The Pension Fund initially refused to approve Lady Baltimore's continued participation in the plan on these terms. By letter of December 24, 1980, however, it reversed its position and agreed to permit Lady Baltimore to continue to participate in the Pension Fund. In April of 1982, after a dispute over the amount of the last payment, Lady Baltimore made its final contribution to the fund.2
In December, 1983, the Pension Fund advised Lady Baltimore that it determined that Lady Baltimore owed it withdrawal liability under the MPPAA in the amount of $216,488.80. It also notified Lady Baltimore that it was required to discharge this liability in monthly payments of somewhat less than $5,000.00. The Pension Fund subsequently reduced the assessment of Lady Baltimore's withdrawal liability to $212,797.92 and increased the monthly payment to $5,001.06. Lady Baltimore thereafter requested arbitration of its withdrawal liability.3B. Procedural Posture
On November 1, 1985, the Pension Fund filed suit in the Northern District of Illinois to compel Lady Baltimore to make interim liability payments pursuant to 29 U.S.C. Secs. 1399(c)(2), 1401(d).

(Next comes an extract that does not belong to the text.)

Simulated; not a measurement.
{"material": "YGa₂ on Si(111)", "family": "metallic compounds on silicon and germanium", "design": {"semiconductor": "Si", "face": "(111)", "contact": "YGa2"}, "name": "YGa₂ on Si(111)", "semiconductor": "Si", "semiconductor_face": "(111)", "contact": "YGa2", "contact_structure": "relaxed from COD 1523117", "contact_space_group": "P6/mmm", "spin": "none, so any magnetic order is left out", "terminating_element": null, "segregated_element": null, "method": "Periodic cells of alternating semiconductor and contact, each with two interfaces and its own orientation of the contact, which takes the strain. The learned potential PET-MAD chose each cell's endings and arrangement. Our DFT code then relaxed all but the semiconductor's middle in r²SCAN (PAW, 480 eV). A barrier joins r²SCAN's Fermi level to the bulk's HSE06 band edges through the electrostatic potential in that middle, with spin–orbit coupling in the valence edge. It and the interface energy are means of the cell's two interfaces. The interface energy is against the bulk semiconductor and the strained contact, whose strain energy is the learned potential's, at the chemical potentials given, and against the pure element for any added atoms. A relaxation has settled once its forces are under 0.12 eV/Å and the next step promises under 0.03 eV, or once they are under 0.35 eV/Å and two steps have gained under 0.03 eV.", "check_against_measurements": {"summary": "This method failed its comparison with measurements on such contacts. Against published barriers of 12 compound contacts on Si and Ge, half of them sputtered nitrides and most with one reading, it was 0.30 eV off (root mean square). The difference between two contacts was 0.36 eV off, which is worse than the 0.26 eV of predicting none, and had the right sign in only 7 of 18 pairs that differ by 0.2 eV or more. Three of the nitrides, including the worst miss, had an amorphous layer at the interface, which the calculation lacks, but it fails without them too. SiGe and interface energies are unchecked. So these values are this method's, and aren't known to be a real contact's.", "properties": {}}, "notes": ["with one cell, the barrier is that of the arrangement found, and another search could give a different one", "every interface is clean and at 0 K; the search lets the outer 3 to 4 Å of each crystal mix, which for a reactive metal can take up most or all of the contact, as that may be only 11 Å thick", "the search is short and can miss the lowest arrangement, and the barriers have no image lowering or band bending", "the k-mesh is shifted to leave out the zone's centre, so states at a band's very edge aren't sampled; a negative barrier means that the Fermi level lies in the band, and its size is rough", "VASP supplied the band edges' small steps from the k-mesh to the true extrema, and the spin–orbit shift"], "caution": "Some of these results are doubtful; see the notes after them.", "electron_barrier_eV": 0.07, "hole_barrier_eV": 1.05, "hse06_band_gap_eV": 1.12, "interface_energy_J_per_m2": 0.4, "values_are": "means over the cells", "cells_without_a_result": 0, "barrier_standard_error_eV": 0.14, "barrier_standard_error_is": "from the 0.14 eV by which such a contact's cells usually scatter", "chemical_potentials_against_the_elements_eV": {"Si": 0.0, "Y": -1.18, "Ga": -0.59}, "cells": [{"contact_face": "(0001)", "contact_strains_percent": [6.4, 6.4], "area_angstrom2": 51.3, "formula": "Ga18Si62Y12", "electron_barrier_eV": 0.07, "hole_barrier_eV": 1.05, "interface_energy_J_per_m2": 0.4, "k_mesh": [4, 4, 1], "largest_force_eV_per_angstrom": 0.054, "relaxation_settled": true, "thickest_mixed_layer_angstrom": 0.0, "contact_atoms": 30, "contact_atoms_over_3.6_angstrom_from_the_semiconductors": 16, "structure_from_the_learned_potential": {"lattice_angstrom": [[7.693, 0.0, 0.0], [-3.846, 6.662, 0.0], [-3.845, 2.228, 36.524]], "species": ["Ga", "Ga", "Ga", "Ga", "Ga", "Ga", "Y", "Y", "Y", "Si", "Si", "Si", "Si", "Si", "Si", "Si", "Si", "Si", "Si", "Si", "Si", "Si", "Si", "Si", "Si", "Si", "Si", "Si", "Si", "Si", "Si", "Si", "Si", "Si", "Si", "Si", "Si", "Si", "Si", "Si", "Si", "Si", "Si", "Si", "Si", "Si", "Si", "Si", "Si", "Si", "Si", "Si", "Si", "Si", "Si", "Si", "Si", "Si", "Si", "Si", "Si", "Si", "Si", "Si", "Si", "Si", "Si", "Si", "Si", "Si", "Si", "Y", "Y", "Y", "Ga", "Ga", "Ga", "Ga", "Ga", "Ga", "Y", "Y", "Y", "Ga", "Ga", "Ga", "Ga", "Ga", "Ga", "Y", "Y", "Y"], "cartesian_positions_angstrom": [[5.774, 1.104, -13.456], [0.662, 5.611, -13.028], [4.539, 3.275, -13.027], [0.579, 1.087, -13.026], [1.928, 3.327, -12.81], [-1.921, 5.547, -12.663], [-0.157, 3.996, -10.569], [3.55, 4.797, -10.565], [2.392, 1.194, -10.567], [1.171, 6.586, -10.549], [-0.514, 1.046, -10.544], [5.127, 2.353, -10.548], [1.931, 3.331, -8.382], [0.112, 6.53, -8.275], [0.075, 0.153, -8.274], [5.615, 3.314, -8.277], [-0.037, 4.327, -7.471], [2.058, 1.129, -7.471], [3.777, 4.542, -7.471], [5.78, 1.114, -7.428], [1.923, 1.11, -5.104], [0.0, 4.442, -5.104], [5.77, 1.11, -5.104], [3.846, 4.442, -5.104], [3.846, 2.221, -4.318], [1.923, 5.552, -4.318], [0.0, 2.221, -4.318], [-1.923, 5.552, -4.318], [3.846, 2.221, -1.963], [1.923, 5.552, -1.963], [0.0, 2.221, -1.963], [-1.923, 5.552, -1.963], [-1.923, 3.331, -1.178], [-3.846, 6.662, -1.178], [1.923, 3.331, -1.178], [0.0, 6.662, -1.178], [-1.923, 3.331, 1.178], [-3.846, 6.662, 1.178], [1.923, 3.331, 1.178], [0.0, 6.662, 1.178], [0.0, 4.442, 1.963], [1.923, 1.11, 1.963], [3.846, 4.442, 1.963], [5.77, 1.11, 1.963], [0.0, 4.442, 4.318], [1.923, 1.11, 4.318], [3.846, 4.442, 4.318], [5.77, 1.11, 4.318], [1.923, 5.552, 5.104], [3.846, 2.221, 5.104], [-1.923, 5.552, 5.104], [0.0, 2.221, 5.104], [3.864, 2.247, 7.459], [1.882, 5.556, 7.46], [0.006, 2.185, 7.46], [-1.929, 5.55, 7.474], [1.918, 3.328, 8.196], [3.814, 6.618, 8.254], [-1.88, 3.328, 8.254], [3.817, 0.042, 8.253], [1.909, 3.328, 10.527], [3.745, 6.557, 10.622], [-1.805, 3.307, 10.622], [3.785, 0.127, 10.622], [1.736, 1.134, 11.405], [3.893, 4.277, 11.405], [0.097, 4.575, 11.401], [5.755, 1.108, 11.538], [1.256, 2.084, 13.65], [3.315, 3.387, 13.652], [1.158, 4.517, 13.65], [3.672, 0.446, 13.713], [-1.467, 3.246, 13.704], [3.525, 6.293, 13.715], [-1.925, 5.551, 15.808], [5.765, 1.111, 15.95], [0.709, 1.18, 16.119], [4.39, 3.354, 16.125], [0.665, 5.462, 16.132], [1.92, 3.335, 16.679], [3.265, 1.016, 17.892], [-0.756, 3.321, 17.89], [3.262, 5.657, 17.89], [0.645, 1.112, 19.818], [4.492, 3.333, 19.816], [0.644, 5.554, 19.818], [-1.919, 5.554, 19.812], [5.772, 1.112, 19.872], [1.927, 3.335, 19.804], [3.25, 1.032, 21.755], [-0.724, 3.334, 21.754], [3.258, 5.628, 21.753]]}, "structure_relaxed_in_r2scan": {"lattice_angstrom": [[7.693, 0.0, 0.0], [-3.846, 6.662, 0.0], [-3.864, 2.233, 36.496]], "species": ["Ga", "Ga", "Ga", "Ga", "Ga", "Ga", "Y", "Y", "Y", "Si", "Si", "Si", "Si", "Si", "Si", "Si", "Si", "Si", "Si", "Si", "Si", "Si", "Si", "Si", "Si", "Si", "Si", "Si", "Si", "Si", "Si", "Si", "Si", "Si", "Si", "Si", "Si", "Si", "Si", "Si", "Si", "Si", "Si", "Si", "Si", "Si", "Si", "Si", "Si", "Si", "Si", "Si", "Si", "Si", "Si", "Si", "Si", "Si", "Si", "Si", "Si", "Si", "Si", "Si", "Si", "Si", "Si", "Si", "Si", "Si", "Si", "Y", "Y", "Y", "Ga", "Ga", "Ga", "Ga", "Ga", "Ga", "Y", "Y", "Y", "Ga", "Ga", "Ga", "Ga", "Ga", "Ga", "Y", "Y", "Y"], "cartesian_positions_angstrom": [[5.782, 1.093, -13.521], [0.666, 5.648, -13.028], [4.599, 3.273, -12.989], [0.564, 1.072, -12.991], [1.942, 3.322, -12.765], [-1.911, 5.549, -12.717], [-0.153, 3.953, -10.598], [3.53, 4.799, -10.561], [2.388, 1.215, -10.528], [1.166, 6.574, -10.569], [-0.516, 1.055, -10.535], [5.11, 2.355, -10.528], [1.93, 3.338, -8.405], [0.108, 6.52, -8.288], [0.097, 0.153, -8.302], [5.603, 3.324, -8.293], [-0.034, 4.322, -7.467], [2.065, 1.148, -7.467], [3.763, 4.548, -7.466], [5.783, 1.109, -7.431], [1.923, 1.11, -5.104], [0.0, 4.442, -5.104], [5.77, 1.11, -5.104], [3.846, 4.442, -5.104], [3.846, 2.221, -4.318], [1.923, 5.552, -4.318], [0.0, 2.221, -4.318], [-1.923, 5.552, -4.318], [3.846, 2.221, -1.963], [1.923, 5.552, -1.963], [0.0, 2.221, -1.963], [-1.923, 5.552, -1.963], [-1.923, 3.331, -1.178], [-3.846, 6.662, -1.178], [1.923, 3.331, -1.178], [0.0, 6.662, -1.178], [-1.923, 3.331, 1.178], [-3.846, 6.662, 1.178], [1.923, 3.331, 1.178], [0.0, 6.662, 1.178], [0.0, 4.442, 1.963], [1.923, 1.11, 1.963], [3.846, 4.442, 1.963], [5.77, 1.11, 1.963], [0.0, 4.442, 4.318], [1.923, 1.11, 4.318], [3.846, 4.442, 4.318], [5.77, 1.11, 4.318], [1.923, 5.552, 5.104], [3.846, 2.221, 5.104], [-1.923, 5.552, 5.104], [0.0, 2.221, 5.104], [3.862, 2.243, 7.461], [1.89, 5.552, 7.458], [0.005, 2.188, 7.46], [-1.925, 5.55, 7.471], [1.914, 3.328, 8.206], [3.82, 6.622, 8.256], [-1.886, 3.329, 8.256], [3.824, 0.036, 8.259], [1.91, 3.333, 10.541], [3.75, 6.558, 10.617], [-1.784, 3.305, 10.615], [3.802, 0.143, 10.618], [1.735, 1.132, 11.424], [3.914, 4.276, 11.426], [0.09, 4.597, 11.435], [5.769, 1.113, 11.554], [1.263, 2.074, 13.695], [3.331, 3.382, 13.661], [1.171, 4.521, 13.662], [3.702, 0.456, 13.677], [-1.452, 3.232, 13.7], [3.499, 6.282, 13.737], [-1.922, 5.553, 15.86], [5.764, 1.115, 15.905], [0.727, 1.177, 16.156], [4.388, 3.388, 16.127], [0.662, 5.453, 16.122], [1.916, 3.326, 16.681], [3.295, 1.007, 17.896], [-0.78, 3.317, 17.888], [3.242, 5.679, 17.885], [0.645, 1.119, 19.825], [4.488, 3.344, 19.827], [0.652, 5.559, 19.825], [-1.929, 5.549, 19.747], [5.768, 1.106, 19.877], [1.915, 3.318, 19.812], [3.259, 0.988, 21.744], [-0.774, 3.364, 21.737], [3.293, 5.647, 21.749]]}}], "notes_on_the_results": {"notes": ["the chemical potentials given are in the middle of the range that the two crystals allow; the search could add or remove atoms at those, as if from a reservoir, and the interface energy includes what that gained; had the two crystals been their only source, with pure elements left over, the same cells would give about 1.0 J/m², or less if those elements reacted in turn", "at electron barriers under 0.11 eV the Fermi level is inside r²SCAN's own conduction band, whose electrons may hold the barrier up"]}, "run_times": ["structure search with the learned potential PET-MAD (92 atoms): 470 s on 16 vCPUs (AMD EPYC).", "r²SCAN relaxation in our DFT code (92 atoms): 40 s on 16 vCPUs (Intel Xeon).", "r²SCAN single point in our DFT code (92 atoms): 127 s on 16 vCPUs (Intel Xeon)."]}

On December 11, 1985, Lady Baltimore filed its answer denying liability. On June 5, 1986, the Pension Fund filed a motion for summary judgment, requesting continuing and past due interim withdrawal liability payments. On August 26, 1986, the district court entered orders directing Lady Baltimore to pay interim withdrawal liability payments as they became due in the future. It said nothing, however, about past due payments of withdrawal liability.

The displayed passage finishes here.